Leader: Goodbye desktop, hello mobile

Mobile PCs and other devices will quickly become much more important than the desktop machines which have been cluttering up your office.
Written by Martin Veitch, Contributor

Despite joining TV's pundits in gaffe-land by noting the certainty of an Alan Shearer goal before the England-Romania debacle, I'm still not through with tipping winners. This time, it's a long-range shot: mobile devices will very shortly be more important than what you currently have hogging desk space in your offices.

OK, so there's been enough hyperbole surrounding mobile computing. Eight years ago, I heard a Toshiba spokesman predict that mobile PCs would be outselling desktops by the year 2000. Here in the 1998 real world, notebooks account for about 21 percent of all UK PC sales and Toshiba has begun offering desktop products. That says it all.

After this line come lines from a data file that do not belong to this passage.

Laboratory data

By experiment, one obtains for Eu2O3 (film, ALD film) a static permittivity of 11.

Measurements on CuO (monoclinic) yield a static permittivity of 18.

By experiment, one obtains for Pb(Mn0.0333Nb0.0667Zr0.468Ti0.432)O3 (film, perovskite, at 1 kHz, sputtered 0.3 um film, 298 K) a static permittivity of 886.

Measurements on Sr2PrSbO6 (tetragonal, at 1 MHz) yield a static permittivity of 11.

## Bi0.7Pb0.3Fe0.7Ti0.3O3 (G-type)
Experimental results
magnetic order: antiferromagnetic

## HoCuAl (Fe2P type)
Experimental results
magnetic order: ferromagnetic

## Sr2CuO2Cl2 (undoped, quasi-2D S=1/2 Heisenberg)
Experimental results
magnetic order: antiferromagnetic

## NaCr2O4 (Pnma, polycrystal, CaFe2O4 type)
Experimental results
magnetic order: antiferromagnetic

## Mn2SiO4 (Pnma, olivine (tephroite), collinear, partially canted at lower temperature)
Experimental results
magnetic order: antiferromagnetic

## CeOs4Sb12 (zero magnetic field)
Experimental results
magnetic order: antiferromagnetic

## UCu5Sn (P63/mmc, CeNi5Sn type)
Experimental results
magnetic order: ferrimagnetic

## Ba2CoO4 (Pnma, orthorhombic)
Experimental results
magnetic order: antiferromagnetic

## MnBi (hexagonal)
Experimental results
magnetic order: ferromagnetic

## Pr0.82Gd0.18B4 (ferromagnetic at higher temperature)
Experimental results
magnetic order: antiferromagnetic

## TiFe2 (stoichiometric)
Experimental results
magnetic order: antiferromagnetic

## HoMnO3 (orthorhombic perovskite, E-type)
Experimental results
magnetic order: antiferromagnetic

composition, source, electron mobility [cm²/(V s)]
"CdSe (P63mc, wurtzite, high-purity, 300 K)", experimental, 800
"Ce0.1Co4Sb12 (1.9e+20 carriers per cm³, filled skutterudite, nominal filling, 4.7% void occupancy found)", experimental, 14.9
"Si (low-field, n-type, doping 1e17 cm-3)", experimental, 710
"ZnO (n-type with excess Zn, resistivity 7-30 ohm cm)", experimental, 125
"ZnO (film, 1.4e+20 carriers per cm³, n-type, Al-doped 1.9 at.%, ALD at 200 C)", experimental, 14.3
"GaP (film, n-type, LPE layer grown with excess Ga2O3 (O-doped), Hall, 1000 K)", experimental, 12.5
"ZnO (P63mc, film, 5.4e+19 carriers per cm³, wurtzite, Al-doped)", experimental, 27.8
TiO2 (1200 K), experimental, 0.17
"AlP (zincblende, drift, 300 K)", experimental, 60
"GaAs (As+ and SiF+ dual-implanted thin active layer, annealed 1050 C for 6 s, 44% activation, Hall, 298 K)", experimental, 2620
"SiO2 (amorphous, fused quartz, average over fields of 12 to 211 kV/cm, drift, 298 K)", experimental, 20.6
"BaSnO3 (film, 7.2e+19 carriers per cm³, perovskite, La-doped, 30 nm MBE film on PrScO3)", experimental, 150
"Ga0.25In0.75As0.5P0.5 (film, 1e+15 carriers per cm³, undoped, MOVPE, lattice-matched to InP, 1.3 um emission, 300 K)", experimental, 5900
"C (film, diamond, n-type, P-doped 1e18 cm-3, Hall, 298 K)", experimental, 180
"InAs (F-43m, zincblende, impurity concentration 2.3e16 cm-3)", experimental, 24000
"InP (film, MOVPE layer, solid red phosphorus source, approximate, 300 K)", experimental, 3600
"GaAs (4.7e+17 carriers per cm³, n-type, Te-doped, Hall, 300 K)", experimental, 2361
"GaAs (F-43m, zincblende, semi-insulating wafer, supplier specification)", experimental, 4920
"InP (film, n-type, 1.7 um thick epilayer, Hall, 77 K)", experimental, 73000
"Ga2O3 (film, 1.1e+20 carriers per cm³, β, Si-doped, homoepitaxial PLD film on (010) substrate, Hall)", experimental, 29.1
"InP (film, epitaxial on GaAs:Cr, carrier density above 1e16 cm-3)", experimental, 3100
"Sn (gray tin, heavy electron, lightly doped, 270 K)", experimental, 3000
"GaAs0.99Sb0.01 (film, vapour-grown epitaxial film, 77 K)", experimental, 4975
GaN, experimental, 1200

| Material | Forbidden gap (eV) |
|---|---|
| Pu3S4 | 0.5 |
| Cu2MgSnS4 | 1.6 |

There are still plenty of flaws in the argument for why mobile PCs will replace desktops. One, they're so damn expensive thanks to the incredible integration needed to manufacture these marvels. Two, they still lack the top-end features that the desktops have: giant screens, fastest processors, huge hard drives. Three, they're still too fragile. Four, the smaller formats that are truly totable still demand trade-offs: try typing on Mitsubishi's incredibly thin Pedion or on Toshiba's book-sized Libretto. I'm not saying that there won't always be trade-offs if you want mobile hardware. However, falling prices of TFTs will soon make mobiles cheaper and more attractive. The price of this single most expensive component in a notebook is collapsing as Taiwanese and Korean manufacturers reap the rewards of years of diligent R&D. Look out for usable sub-£1000 notebooks next year. This trend alone will, I believe, push waverers to buy mobile PCs instead of desktops where mobility in computing is desirable.

But the PC isn't where the real mobile action is. That spot is for much smaller devices, including PDAs, smart phones and pagers. That handheld computers are an important and growing part of the enterprise is beyond dispute. Oracle's development plans for Oracle Lite for 3Com's PalmPilot, a database that can suck data from Oracle 8, is just the latest demonstration that these devices have a place in data collection and other key tasks. See also Sybase's Adaptive Anywhere strategy for connecting a wide variety of mobile users, including those using Windows CE-based devices, to its back-end servers.

However, it's the decision of major handset players Motorola, Ericsson and Nokia to license Psion's EPOC 32 operating system that is the historic stage in the development of smart phones, which should create a strong platform for future development. That these companies are publicly backing an operating system that is fast, scalable and here right now is great news for anybody who believes the phone is the obvious place for all the data that is currently sitting on PDAs.

If you need to carry a cellphone then you're already carrying around a decent slab of processing power with a screen. Further, there is a clear development path for GSM and exciting technologies such as Bluetooth for better local connectivity. All the forces are coming together to suggest that the smart phone - not the NC, NetPC or Java terminal - will be the next really important enterprise client. The ability to dial into the Internet, remotely access office work, make voice - or even video - calls is a compelling vision that will eventually make the PDA redundant and make the desktop workstation an increasingly rare sight.